Another point: Was the potential killing of Cain over the killing of his brother? No, I believe Cain may have been harmed by others not because he killed Abel, but because he had left the protection of his clan. The mark offered him protection even when away from his tribe. It showed his association with that tribe, meaning he was not alone in this world. Someone would come after anyone who would do him harm.

Question:
Some suggest that Abel died the first Martyr, that he did not offer resistance to the aggression of his brother. I do not read that into the text. Abel could have resisted the attack. There could have been a struggle with Cain coming out on top. There definitely was bloodshed.

The text reads:
[Cain said to his brother Abel, “Let us go out in the field.” When they were in the field, Cain attacked his brother Abel and killed him. Then the LORD asked Cain, “Where is your brother Abel?” He answered, “I do not know. Am I my brother’s keeper?” The LORD then said: “What have you done! Listen: Your brother’s blood cries out to me from the soil!]

Question:
[The LORD then said: “What have you done! Listen: Your brother’s blood cries out to me from the soil! Therefore you shall be banned from the soil that opened its mouth to receive your brother’s blood from your hand. If you till the soil, it shall no longer give you its produce. You shall become a restless wanderer on the earth.”
Cain said to the LORD: “My punishment is too great to bear. Since you have now banished me from the soil, and I must avoid your presence and become a restless wanderer on the earth, anyone may kill me at sight.”]
Why did Cain have to leave his home and wander forth alone?
Why did Cain think that he had to avoid God’s presence?

Answer:
Cain had committed an act of violence against his own people.
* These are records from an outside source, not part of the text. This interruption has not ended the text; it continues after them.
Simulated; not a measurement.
{"formula": "Fe4NiPt5", "space_group": "P4/mmm", "property": "electric field gradients and quadrupole couplings", "method": {"name": "r²SCAN", "program": "our DFT code", "known_error": "In our tests on 74 crystals, none a known magnet or with a U, 83 quadrupole couplings lay typically 10% from the measured ones, but small ones can be far off, and in four salts with nearly degenerate d orbitals Fe's Mössbauer splittings were mostly 1.6 to 3 times too large."}, "notes": ["The gradients are for atoms at rest. Vzz is the tensor's principal value of largest size. A site's number counts its element's sites in the structure's order. The gradients are calculated with harder PAW data than usual, which can change the gradients at elements other than Pt by about a tenth.", "Spin–orbit coupling is left out, which can move the gradients at and beside Pt. In our tests it moved some heavy elements' by next to nothing, and Bi's in Bi₂Se₃ by over half.", "The gradients are those of the magnetic state, whose order, uneven filling of the orbitals or slight distortion can give a site a gradient or an asymmetry that the structure's symmetry forbids. Where it makes a site's atoms differ, the largest is given.", "The remaining notes are on the crystal's structure and ground state.", "r²SCAN puts the magnetic metals Cr, Fe and Co too low in energy beside many of their compounds, so one that has been made can seem unstable, most of all where that element is among its competing phases.", "r²SCAN can give a metal moments that are too large, or that the real one lacks, and can choose the wrong order."], "caution": "Some of these results are doubtful; see the notes after them.", "values": {"sites": {"Fe1": {"Vzz_1e21_V_per_m2": 2.26, "asymmetry": 0.0}, "Fe2": {"Vzz_1e21_V_per_m2": 2.7, "asymmetry": 0.0}, "Ni": {"Vzz_1e21_V_per_m2": null}}}, "structure": {"cell": {"a": 2.723, "c": 18.537}, "sites": [["Fe", "2g", 0, 0, 0.1974], ["Fe", "2g", 0, 0, 0.3992], ["Ni", "1a", 0, 0, 0], ["Pt", "1d", 0.5, 0.5, 0.5], ["Pt", "2h", 0.5, 0.5, 0.0973], ["Pt", "2h", 0.5, 0.5, 0.2983]], "relaxed_in": "r²SCAN", "starting_structure": "a calculated one from the Alexandria database"}, "ground_state": {"method": "r²SCAN", "program": "our DFT code", "energy_above_hull_meV_per_atom": 31, "magnetic_order": "ferromagnetic"}, "notes_on_the_results": {"notes": ["In 10²¹ V/m², Vzz comes out as +0.16 (asymmetry 0.00) at Ni. That isn't given as a value, since it changes much with the k-points.", "By Löwdin's projections, Pt1's d orbitals hold 9.05 electrons, and dxy + dx²−y² − (dxz + dyz)/2 − dz² is −0.05, with z along the axis of Vzz; Pt2's d orbitals hold 9.05 electrons, and dxy + dx²−y² − (dxz + dyz)/2 − dz² is −0.07, with z along the axis of Vzz; Pt3's d orbitals hold 9.06 electrons, and dxy + dx²−y² − (dxz + dyz)/2 − dz² is −0.06, with z along the axis of Vzz. These counts move charge from anions to cations, so they compare only between sites with like neighbours, and to about 0.03 electron. A positive imbalance makes Vzz more positive, but uneven p orbitals, which aren't counted, often outweigh it.", "The gradient at Pt1, Pt2 and Pt3 is what is left of large parts that cancel. In our repeats of gradients over 0.3 × 10²¹ V/m² that passed our other checks, our DFT code's and VASP's sizes differed by over a quarter at 3 of 36 sites of Pd and 12 of 55 of Pt.", "At Fe1 and Fe2, a coarser mesh of k-points may change the gradient by up to a quarter, or by 0.04 × 10²¹ V/m² where it is small."]}, "run_times": {"this_property": ["Our DFT code, r²SCAN single point with electric field gradients, 2 runs (10 atoms, spin-polarised, 800 eV cutoff): 2.9 min (1,352 k-points) and 5.0 min (2,700 k-points) on 16 vCPUs (AMD EPYC).", "Our DFT code, r²SCAN single point (10 atoms, 676 k-points, spin-polarised): 47 s on 16 vCPUs (AMD EPYC).", "Together these used 2.3 vCPU-hours."]}}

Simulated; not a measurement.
{"formula": "Sc6Ir5Au", "space_group": "Cmmm", "property": "magnetic ground state among collinear orders", "method": {"name": "r²SCAN", "program": "dft", "known_error": "On metals with no moment on V to Ni or in an f shell in our tests, it told rightly whether a magnet has a net moment or is an antiferromagnet in 4 of 7, gave moments to 7 of 18 that have no magnetic order, and made weak magnets' moments several times too large. Its competing phases and elements may have used any of our builds. Put on one zero, their energies agreed within 0.13 meV per atom in nine of ten, but about one magnetic run in fifty ended in another state."}, "notes": ["The moments are spins alone, and a site's is that within a sphere whose radius is about 0.4 of its atom's shortest bond.", "A label such as Ir1 counts that element's sites, in the structure's order.", "The polarisation is averaged over about 0.1 eV.", "The values leave out spin–orbit coupling."], "caution": "Some of these results are doubtful; see the notes after them.", "values": {"magnetic_order": "ferromagnetic", "kind_of_order_is_decided_in_this_method": false, "net_moment_μB_per_formula_unit": 0.4, "magnetisation_T": 0.023, "site_moments_μB": {"Ir1": 0.17, "Ir2": 0.17}, "spin_polarisation_at_fermi_level_percent": 10, "list_of_orders": [{"order": "parallel spins", "energy_meV_per_magnetic_atom": 0}, {"order": "no moments", "energy_meV_per_magnetic_atom": 1.0}]}, "structure": {"cell": {"a": 4.619, "b": 13.857, "c": 6.385}, "sites": [["Sc", "4k", 0, 0, 0.2449], ["Sc", "8n", 0, 0.3306, 0.2486], ["Ir", "2b", 0.5, 0, 0], ["Ir", "4i", 0, 0.1662, 0], ["Ir", "4j", 0, 0.1666, 0.5], ["Au", "2c", 0.5, 0, 0.5]], "relaxed_in": "r²SCAN", "starting_structure": "a calculated one from the Alexandria database"}, "ground_state": {"method": "r²SCAN", "program": "dft", "energy_above_hull_meV_per_atom": 35}, "notes_on_the_results": {"notes": ["By their coarse meshes of k-points, the list's energies can be several meV off.", "The magnetic order is undecided, since the lowest states are too close to rank with confidence. One of them has no moments, and the values are for another. DFT often gives a metal weak moments that the real one lacks, so this one's may not be real.", "No state is clearly lower than this one, of those found from 14 collinear starts. The list's distances and energies, per magnetic atom, are from rougher runs with fewer k-points, on the structure relaxed from parallel spins. With the two compared states relaxed and with the full k-points, the best other state lies 3.8 meV per magnetic atom higher. One rougher run, whose opposed spins are slight within the atomic spheres, ended 0.1 meV per magnetic atom above parallel spins, and isn't counted among the other states. The atoms that count as magnetic here are 3/5 of the Ir.", "Its states at the Fermi level have no value with spin–orbit coupling, since the ground state and the further runs with it and without it don't all have the same net moment, which may or may not be the coupling's doing."]}}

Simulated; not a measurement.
{"formula": "Y3Sc4S8", "space_group": "C2/m", "property": "plasma frequency and Fermi velocity", "method": {"name": "r²SCAN", "program": "The DFT code and BoltzTraP2 26.3.1", "known_error": "In our tests on 28 metals, its plasma frequencies missed the measured ones by 13% in the median and were mostly too high, most of all in the magnets Fe and FeSn, at 1.7 and 2.6 times the measured."}, "notes": ["The sums over the Fermi surface are at 300 K, without spin–orbit coupling. The plasma frequency is Drude's, unscreened. All electrons are taken to have one mean free path λ, which isn't calculated. Correlations that make electrons heavier are left out."], "caution": "Some of these results are doubtful; see the notes after them.", "structure": {"cell": {"a": 10.711, "b": 10.709, "c": 7.536, "beta": 134.67}, "sites": [["Y", "2a", 0, 0, 0], ["Y", "4f", 0.25, 0.25, 0.5], ["Sc", "2b", 0, 0.5, 0], ["Sc", "2d", 0, 0.5, 0.5], ["Sc", "4e", 0.25, 0.25, 0], ["S", "4g", 0, 0.2552, 0], ["S", "4h", 0, 0.2547, 0.5], ["S", "4i", 0.2596, 0, 0.0086], ["S", "4i", 0.2601, 0, 0.5105]], "relaxed_in": "r²SCAN", "starting_structure": "a calculated one from the Alexandria database"}, "values": {"plasma_frequency_eV": 4.14, "rms_fermi_velocity_1e5_m_per_s": 5.81, "resistivity_times_mean_free_path_1e-16_ohm_m2": 18.0, "lowest_plasma_frequency_eV": 4.1, "highest_plasma_frequency_eV": 4.17, "resistivity_times_mean_free_path_along_best_axis_1e-16_ohm_m2": 17.6, "resistivity_times_mean_free_path_along_worst_axis_1e-16_ohm_m2": 18.3}, "ground_state": {"method": "r²SCAN", "program": "dft", "energy_above_hull_meV_per_atom": 25, "magnetic_order": "none"}, "notes_on_the_results": {"notes": ["The plasma frequency is 4.17 eV at 14° from c, 4.15 along b and 4.10 at 14° from the normal to the bc plane, with a root mean square of 4.14. On their own k-mesh, these sums have 0.40 states per eV and atom at the Fermi level.", "The resistivity times λ is 17.6 × 10⁻¹⁶ Ω m² at 13° from a, 18.1 along b and 18.3 at 13° from the normal to the ab plane, with a harmonic mean of 18.0.", "These figures aren't quite converged: between the two densest k-meshes that were used, the lowest, the middle and the highest plasma frequency differ by 0.13, 0.13 and 0.13 eV, and their root mean square by 3%.", "A check of the slopes at some points suggests that the interpolation makes the plasma frequency about 6% too low."]}, "run_times": {"this_property": ["r²SCAN single point with band energies, 19 runs (15 atoms, 144 k-points): from 14 s (bands at 68 k-points) to 93 s (bands at 1,489 k-points) on 16 vCPUs (AMD EPYC), summing to 16 min.", "BoltzTraP2, band interpolation and Boltzmann transport, 4 runs (15 atoms, 6 bands): from 8 s (68 irreducible k-points) to 16 s (1,305 irreducible k-points) on 4 vCPUs (Intel Xeon), summing to 40 s.", "BoltzTraP2, band interpolation and Boltzmann transport, 2 runs (15 atoms, 6 bands): 30 s (3,757 irreducible k-points) and 4.7 min (10,422 irreducible k-points) on 32 vCPUs.", "Together these used 7.0 vCPU-hours."]}}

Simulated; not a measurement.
{"formula": "Sr2Pd12Sb7", "space_group": "P-3", "property": "Mössbauer parameters", "of": {"nucleus": "121Sb"}, "method": {"name": "r²SCAN", "program": "dft", "known_error": "In our tests its isomer shifts missed 16 measured ones by 0.5 mm/s on average, and its quadrupole couplings missed 83 measured ones of various elements, three of them Sb's, by 10% in the median."}, "notes": ["The parameters are for atoms at rest. Velocities are for the γ ray of 37.13 keV. The coupling is eQVzz, for the ground level's tabulated quadrupole moment Q of −543 mb (Stone, IAEA, INDC(NDS)-0833, 2021). A site's number counts its element's sites in the structure's order.", "The isomer shift is against InSb, from the density at the nucleus by a straight line that is fitted to the measured shifts of 16 sites. In our tests that line put InSb itself at +0.47 mm/s, and not at zero. How well it ranks similar crystals hasn't been tested.", "Spin–orbit coupling is left out, which can move the gradients at and beside Sb. In our tests it moved some heavy elements' by next to nothing, and Bi's in Bi₂Se₃ by over half.", "Where the asymmetry is near 1, the signs and Vzz's axis say little."], "caution": "The crystal's structure or ground state is in some doubt; see the notes after the results.", "structure": {"cell": {"a": 10.556, "c": 4.362}, "sites": [["Sr", "2d", "1/3", "2/3", 0.2617], ["Pd", "6g", 0.0569, 0.4337, 0.74], ["Pd", "6g", 0.1199, 0.2541, 0.2864], ["Sb", "1a", 0, 0, 0], ["Sb", "6g", 0.1082, 0.7059, 0.7681]], "relaxed_in": "r²SCAN", "starting_structure": "a calculated one from the Alexandria database"}, "values": {"sites": {"Sb1": {"isomer_shift_mm_per_s": -0.25, "quadrupole_coupling_mm_per_s": -5.54, "Vzz_1e21_V_per_m2": 12.6, "asymmetry": 0, "Vzz_axis": "along c"}, "Sb2": {"isomer_shift_mm_per_s": 1.47, "quadrupole_coupling_mm_per_s": -2.66, "Vzz_1e21_V_per_m2": 6.08, "asymmetry": 0.97, "Vzz_axis": "at 32° to its shortest bond (to Pd)"}}, "mean_isomer_shift_mm_per_s": 1.22}, "ground_state": {"method": "r²SCAN", "program": "dft", "energy_above_hull_meV_per_atom": 8, "magnetic_order": "none"}, "notes_on_the_results": {"notes": ["By Löwdin's projections, Sb1's valence shell holds 1.66 s and 3.22 p electrons, of which the p orbital along the axis of Vzz holds 1.03 electrons, and the two across it 1.09 each on average; Sb2's valence shell holds 1.52 s and 3.49 p electrons, of which the p orbital along the axis of Vzz holds 1.12 electrons, and the two across it 1.18 each on average. These counts move charge from anions to cations, so they compare only between sites with like neighbours, and to about 0.03 electron. In our tests an imbalance of under 0.2 electron followed the gradient poorly. In a few test crystals an s electron was worth about −19 mm/s of shift, and a p electron +1.", "The remaining notes are on the crystal's structure and ground state.", "The crystal lies 8 meV per atom above another structure of this formula, one built by analogy with a form of Sr₂Pd₁₂Si₇, in space group P-6."]}, "run_times": {"this_property": ["r²SCAN single point with electric field gradients, 2 runs (21 atoms): 13 s (300 k-points) and 48 s (468 k-points) on 16 vCPUs.", "r²SCAN single point (21 atoms, 300 k-points): 25 s on 16 vCPUs (AMD EPYC).", "Together these used 23 vCPU-minutes."]}}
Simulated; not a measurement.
{"formula": "PbS2O3", "space_group": "Pbca", "property": "band gap", "method": {"name": "HSE06, without phonons or spin–orbit coupling, but for the values that name the coupling", "program": "dft", "known_error": "In our tests on 56 compounds of Tl, Pb or Bi, HSE06 without spin–orbit coupling missed the measured gap by 0.5 eV on average, and was usually too wide."}, "notes": ["HSE06's band edges were sought on its k-mesh, at points where the ground state's bands lie at or near their edges, and where its own levels pointed to a narrower gap. So a place that symmetry doesn't fix is usually taken from those bands, and is only rough.", "The change that spin–orbit coupling makes to the gap is from HSE06 made self-consistent with it.", "HSE06's band edges weren't searched for again with the coupling, so its gap with that may really be narrower.", "In our tests on 16 gaps under 4 eV, HSE06 with the coupling was 0.2 eV narrower than measured on average, and it can be 1 eV narrower in an ionic crystal.", "Coordinates of k are in the reciprocal axes of the conventional cell."], "caution": "The crystal's structure or ground state is in some doubt; see the notes after the results.", "structure": {"cell": {"a": 6.865, "b": 16.061, "c": 7.136}, "sites": [["Pb", "8c", 0.1592, 0.1203, 0.0199], ["S", "8c", 0.1641, 0.1047, 0.4977], ["S", "8c", 0.2014, 0.7071, 0.3863], ["O", "8c", 0.0355, 0.0698, 0.3518], ["O", "8c", 0.0497, 0.1288, 0.663], ["O", "8c", 0.1768, 0.5462, 0.5446]], "relaxed_in": "r²SCAN+rVV10", "starting_structure": "a calculated one from the Materials Project"}, "values": {"band_gap_eV": 4.77, "gap_type": "indirect", "valence_top_at": "Γ", "conduction_bottom_at": "near k = (0.25, 0, 0.31)", "least_direct_gap_eV": 4.81, "least_direct_gap_at": "near k = (0.17, 0.17, 0.28)", "band_gap_with_spin_orbit_eV": 4.12, "gap_type_with_spin_orbit": "direct, or nearly so", "least_direct_gap_with_spin_orbit_eV": 4.12}, "ground_state": {"method": "r²SCAN+rVV10", "program": "dft", "energy_above_hull_meV_per_atom": 81, "band_gap_eV": 3.99, "band_gap_with_spin_orbit_eV": 3.4, "magnetic_order": "none"}, "notes_on_the_results": {"notes": ["The remaining notes are on the crystal's structure and ground state.", "The ground state's band edges weren't searched for again with spin–orbit coupling, so its gap with that may be too wide."]}, "run_times": {"this_property": ["HSE06 single point with band energies (48 atoms, 8 k-points, bands at 6 k-points): 80 s on 32 vCPUs (Intel Xeon).", "HSE06 single point with band energies (48 atoms, 9 k-points, bands at 2 k-points): 51 s on 16 vCPUs (AMD EPYC).", "HSE06+SOC single point with band energies (48 atoms, 9 k-points, bands at 2 k-points): 4.3 min on 32 vCPUs (AMD EPYC).", "Together these used 3.2 vCPU-hours."]}}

Therefore he was banished from them.
God only banned Cain from the soil that previously had given its produce to Cain, the tiller of the soil. He told him that the soil would no longer provide produce to Cain. Therefore, Cain had no choice but to find another livelihood.
There is nothing in the story that reads that God banned Cain from his presence. Perhaps Cain felt that since God did not look favorably upon his offerings and because he killed Abel out of resentment over Abel’s offering to God having been received favorably, that God really did not want to see him anymore. Therefore he felt he was also banished from the sight of God, which was not true, of course.